Once they have that job (or even before, like when you start allowance) help them open and fund a savings account. Link the savings account to a checking account and get a debit card to go with the checking account. Go ahead and apply for the credit card, but just hang onto it until they are ready. Let them learn to manage a checking and debit account well first, and then they can graduate to the credit card once they understand the benefits and pitfalls of credit. Teach them that a credit card should be used as a “charge card” and that the bill needs to be paid off in full at the end of each month to avoid paying unnecessary interest and fees.
If you do this, and you have patience, they will not need the prepaid card. They will understand how to manage their money. They will make small money mistakes (and experience the consequences) under your tutelage, and you will show them how to fix those mistakes and not make them again.
My kids have been checking, savings, debit and credit customers of USAA Federal Savings Bank for years. They pay nothing for these great services. We as their parents have taught them how to use each and every one of these financial tools responsibly. And nobody has paid any extra fees for the services. Another lesson the kids learned along the way – not all plastic is equal.

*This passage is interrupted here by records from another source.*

Relaxed point defects in CdMg15O16 (Im-3m)

Each is one defect in a periodic cell, named by the atoms that it adds and removes. Nearby atoms may have rearranged, and its site needn't be the most stable one. Unless it was free, the lattice is the bulk crystal's, which may come from another functional.

O in place of one Mg atom (Cd4Mg59O65, charge -2), loosely relaxed in r2SCAN:
128
Lattice="-8.4937 -8.4937 0 -8.4937 0 -8.4937 0 -8.4937 -8.4937" pbc="T T T"
Mg -12.722 -12.723 -16.97
Mg -10.625 -10.616 -16.969
Cd -8.49 -8.425 -16.891
O -12.684 -12.724 -14.975
O -10.63 -10.638 -14.854
O -14.6 -14.862 -14.777
Mg -10.57 -8.438 -14.832
Mg -6.423 -8.406 -14.828
O -8.501 -8.7 -14.714
Mg -8.491 -8.44 -12.764
Mg -10.516 -6.39 -12.811
Mg -6.452 -6.39 -12.783
Mg -8.499 -4.312 -12.799
O -12.698 -14.989 -12.704
Cd -12.757 -12.756 -12.745
O -14.989 -12.732 -12.72
O -10.5 -12.747 -12.741
Mg -8.493 -12.726 -12.733
Mg -10.588 -10.597 -12.74
O -8.493 -10.65 -12.709
Mg -6.399 -10.587 -12.738
O -12.744 -10.504 -12.722
Mg -12.731 -8.497 -12.738
O -10.622 -8.496 -12.73
O -6.365 -8.497 -12.722
Mg -4.254 -8.493 -12.739
O -8.49 -6.377 -12.592
O -10.677 -14.859 -10.665
O -8.494 -8.521 -10.718
Mg -10.592 -12.759 -10.571
O -8.487 -12.73 -10.648
Mg -6.398 -12.743 -10.573
Mg -8.494 -10.653 -10.628
O -14.862 -10.615 -10.605
Mg -12.741 -10.603 -10.591
O -10.625 -10.622 -10.61
O -6.361 -10.621 -10.608
Mg -4.247 -10.597 -10.589
Mg -14.845 -8.495 -10.608
O -12.733 -8.498 -10.608
Mg -10.626 -8.494 -10.641
Mg -6.36 -8.496 -10.636
O -4.255 -8.503 -10.603
Mg -2.141 -8.475 -10.611
Mg -12.713 -6.393 -10.606
O -10.618 -6.374 -10.597
O -6.369 -6.373 -10.595
Mg -4.269 -6.391 -10.613
Mg -8.495 -6.349 -10.617
Mg -10.584 -4.251 -10.6
O -8.496 -4.233 -10.592
Mg -6.405 -4.247 -10.598
Mg -8.495 -2.134 -10.621
O -12.759 -12.733 -10.491
O -8.924 -14.708 -8.886
O -10.674 -12.713 -8.47
O -6.334 -12.73 -8.494
Mg -10.634 -10.654 -8.474
O -8.492 -10.747 -8.507
Mg -6.355 -10.658 -8.471
O -12.746 -10.611 -8.488
O -4.242 -10.616 -8.488
O -14.721 -8.504 -8.494
Mg -12.721 -8.512 -8.472
O -10.72 -8.499 -8.485
Cd -8.491 -8.51 -8.491
O -6.262 -8.501 -8.483
Mg -4.262 -8.511 -8.475
O -2.26 -8.497 -8.483
O -12.675 -6.372 -8.498
Mg -10.621 -6.35 -8.496
Mg -6.36 -6.352 -8.494
O -4.305 -6.372 -8.497
O -8.492 -6.254 -8.48
O -10.602 -4.241 -8.49
Mg -8.493 -4.234 -8.495
O -6.384 -4.244 -8.484
Mg -4.269 -4.225 -8.477
O -8.491 -2.229 -8.497
Mg -6.36 -2.124 -8.472
Mg -8.495 -12.8 -8.382
Mg -14.679 -6.362 -8.423
Mg -2.294 -6.353 -8.412
O -7.971 -14.774 -7.702
O -4.288 -4.233 -6.473
Mg -6.491 -12.855 -6.383
Mg -10.533 -12.804 -6.376
Mg -12.744 -10.595 -6.373
O -10.633 -10.594 -6.355
O -6.359 -10.598 -6.357
Mg -4.246 -10.607 -6.375
O -12.707 -8.51 -6.36
O -4.271 -8.507 -6.357
Mg -12.664 -6.393 -6.35
O -10.589 -6.376 -6.363
O -6.381 -6.374 -6.36
Mg -4.29 -6.394 -6.357
O -2.31 -6.368 -6.358
O -8.49 -4.254 -6.366
Mg -10.594 -4.236 -6.382
Mg -6.386 -4.237 -6.378
O -6.355 -2.143 -6.356
O -8.514 -12.543 -6.332
Mg -8.494 -10.601 -6.328
Mg -10.633 -8.508 -6.337
Mg -6.348 -8.506 -6.337
Mg -8.488 -6.354 -6.346
Mg -8.49 -2.165 -6.334
O -8.491 -8.489 -6.242
O -8.488 -6.377 -4.264
Mg -10.588 -10.605 -4.241
O -8.495 -10.587 -4.21
Mg -6.4 -10.612 -4.244
O -10.605 -8.498 -4.234
Mg -8.493 -8.51 -4.226
O -6.376 -8.49 -4.229
O -4.283 -6.493 -4.212
Mg -10.613 -6.391 -4.237
Mg -6.376 -6.392 -4.234
O -6.484 -4.26 -4.237
Cd -4.236 -4.254 -4.245
O -2.01 -4.247 -4.228
O -4.247 -2.009 -4.225
Mg -8.492 -6.353 -2.257
O -8.489 -8.487 -2.209
O -6.373 -6.372 -2.093
O -2.128 -2.119 -2.112
O -4.238 -4.248 -1.997

O in place of one Mg atom (Cd4Mg59O65, charge -4), loosely relaxed in r2SCAN:
128
Lattice="-8.4937 -8.4937 0 -8.4937 0 -8.4937 0 -8.4937 -8.4937" pbc="T T T"
Mg -12.741 -12.717 -16.951
Mg -10.611 -10.599 -16.966
Cd -16.917 -16.747 -16.712
O -15.615 -15.526 -15.287
O -12.467 -12.455 -15.084
O -10.617 -10.61 -14.861
Mg -10.595 -8.47 -14.83
O -8.661 -8.873 -14.631
O -14.089 -14.054 -14.311
Mg -15.359 -15.031 -13.42
Cd -12.91 -12.884 -12.892
Mg -10.641 -10.639 -12.757
Mg -8.572 -8.525 -12.755
O -6.407 -8.527 -12.778
Mg -10.576 -6.404 -12.801
O -10.516 -12.752 -12.743
Mg -8.512 -12.74 -12.715
O -8.505 -10.694 -12.682
Mg -6.424 -10.611 -12.728
O -12.758 -10.507 -12.727
Mg -12.746 -8.501 -12.723
O -10.674 -8.506 -12.701
Mg -4.27 -8.481 -12.733
O -12.473 -15.082 -12.629
O -15.128 -12.491 -12.609
O -8.603 -6.382 -12.591
Mg -12.761 -14.883 -10.662
O -8.496 -12.7 -10.657
O -8.514 -8.522 -10.732
Mg -6.362 -8.43 -10.695
Mg -6.413 -4.275 -10.661
Mg -10.607 -16.963 -10.601
O -10.622 -14.863 -10.618
Mg -10.626 -12.765 -10.625
Mg -6.415 -12.743 -10.565
O -14.871 -10.609 -10.608
Mg -12.764 -10.639 -10.631
O -10.637 -10.621 -10.611
Mg -8.514 -10.649 -10.635
O -6.373 -10.607 -10.622
Mg -4.248 -10.579 -10.59
Mg -14.878 -8.506 -10.583
O -12.741 -8.497 -10.619
Mg -10.661 -8.495 -10.64
O -4.262 -8.511 -10.61
Mg -12.762 -6.396 -10.569
O -10.658 -6.374 -10.585
Mg -8.479 -6.339 -10.634
Mg -10.599 -4.245 -10.592
O -8.534 -4.236 -10.588
O -12.753 -12.746 -10.54
O -6.393 -6.375 -10.529
O -8.605 -14.645 -8.774
O -14.704 -8.685 -8.599
Mg -10.59 -14.836 -8.468
Mg -12.741 -12.76 -8.518
O -10.65 -12.721 -8.493
O -6.383 -12.691 -8.481
O -12.727 -10.661 -8.5
Mg -10.654 -10.657 -8.499
O -8.512 -10.713 -8.518
Mg -6.346 -10.601 -8.509
O -4.257 -10.551 -8.542
Mg -12.763 -8.52 -8.503
O -10.743 -8.5 -8.49
Cd -8.503 -8.491 -8.507
O -6.266 -8.482 -8.485
Mg -4.239 -8.471 -8.51
O -2.229 -8.484 -8.496
O -12.75 -6.379 -8.475
Mg -6.349 -6.353 -8.511
O -4.266 -6.368 -8.506
Mg -10.646 -6.338 -8.503
O -8.504 -6.259 -8.48
O -10.575 -4.254 -8.536
O -6.383 -4.262 -8.491
Mg -8.503 -4.241 -8.526
O -8.497 -2.235 -8.496
Mg -6.378 -2.178 -8.542
Mg -6.444 -14.798 -8.388
Mg -8.524 -12.756 -8.439
O -4.275 -4.255 -6.488
Mg -10.535 -12.825 -6.391
O -8.535 -12.551 -6.365
Mg -6.528 -12.576 -6.372
Mg -12.732 -10.639 -6.401
O -10.647 -10.598 -6.371
Mg -4.209 -10.558 -6.39
O -6.392 -10.54 -6.385
O -12.74 -8.541 -6.376
O -4.273 -8.49 -6.363
Mg -12.612 -6.468 -6.365
O -10.573 -6.397 -6.392
Mg -8.501 -6.361 -6.356
O -6.384 -6.376 -6.368
Mg -4.265 -6.398 -6.4
O -2.29 -6.375 -6.364
O -8.494 -4.281 -6.369
Mg -6.386 -4.266 -6.393
Mg -10.587 -4.215 -6.39
Mg -8.542 -2.236 -6.359
O -6.357 -2.218 -6.362
Mg -6.408 -0.206 -6.414
Mg -8.538 -10.581 -6.328
Mg -10.642 -8.516 -6.336
O -8.5 -8.478 -6.255
Mg -6.354 -8.492 -6.35
O -8.486 -6.374 -4.251
Mg -0.04 -4.261 -4.271
Mg -10.602 -10.591 -4.232
Mg -6.411 -10.562 -4.206
O -8.548 -10.545 -4.226
O -10.577 -8.534 -4.249
Mg -8.506 -8.501 -4.219
O -6.385 -8.476 -4.235
O -4.283 -6.488 -4.224
Mg -10.568 -6.392 -4.212
Mg -6.387 -6.393 -4.222
O -6.494 -4.266 -4.241
Cd -4.255 -4.254 -4.242
O -2.038 -4.233 -4.237
O -4.262 -2.011 -4.24
O -8.493 -8.486 -2.205
Mg -8.511 -6.353 -2.165
O -6.36 -6.362 -2.125
O -2.139 -2.118 -2.12
Mg -0.003 -2.104 -2.102
O -4.263 -4.24 -1.991

O in place of one Mg atom (Cd4Mg59O65, charge +1, atomic moments summing to 0.9 μB), loosely relaxed in r2SCAN:
128
Lattice="-8.4937 -8.4937 0 -8.4937 0 -8.4937 0 -8.4937 -8.4937" pbc="T T T"
O -12.756 -12.746 -14.963
O -14.883 -14.86 -14.851
O -10.615 -10.613 -14.852
O -8.494 -8.443 -14.715
O -12.737 -14.975 -12.741
Mg -14.788 -14.897 -12.741
O -14.931 -12.794 -12.741
Cd -12.726 -12.734 -12.741
O -10.521 -12.743 -12.741
Mg -10.615 -10.609 -12.74
O -8.494 -10.648 -12.741
Mg -6.375 -10.609 -12.741
O -12.75 -10.514 -12.741
Mg -8.493 -8.648 -12.741
O -10.587 -8.476 -12.739
O -6.398 -8.475 -12.742
O -8.498 -6.154 -12.74
O -8.502 -4.726 -12.739
O -8.493 -8.442 -10.767
O -10.625 -14.863 -10.624
Mg -10.603 -12.746 -10.604
O -8.494 -12.747 -10.639
Mg -6.384 -12.746 -10.603
Mg -8.493 -10.655 -10.633
O -14.87 -10.632 -10.621
Mg -12.754 -10.598 -10.597
O -10.616 -10.613 -10.628
O -6.371 -10.615 -10.629
Mg -4.234 -10.598 -10.595
O -12.738 -8.496 -10.623
Mg -10.638 -8.49 -10.63
Mg -6.349 -8.491 -10.63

For teens that are going to be taught how to manage money responsibly, accounts like those from USAA are a great option. The total cost to parents will be the time that you invest teaching them the critical life skill of managing the money in their life responsibly, living beneath their means, saving for a rainy day, putting the do in donate by thinking about giving time or talent in addition to money to a cause that makes them pause. And don’t forget investing. Sure, it will take time to teach them the skill of investing. But it will help get them to think long-term – a skill most young kids have a hard time caring much about. And well, didn’t we all have trouble with that at their age? Weren’t we all just as invincible?
So thank you, Suze. What you are doing with prepaid credit cards is a good thing for some people. But let’s let parents teach their kids about money and credit with traditional financial tools that cost only the time it takes to learn to use them properly.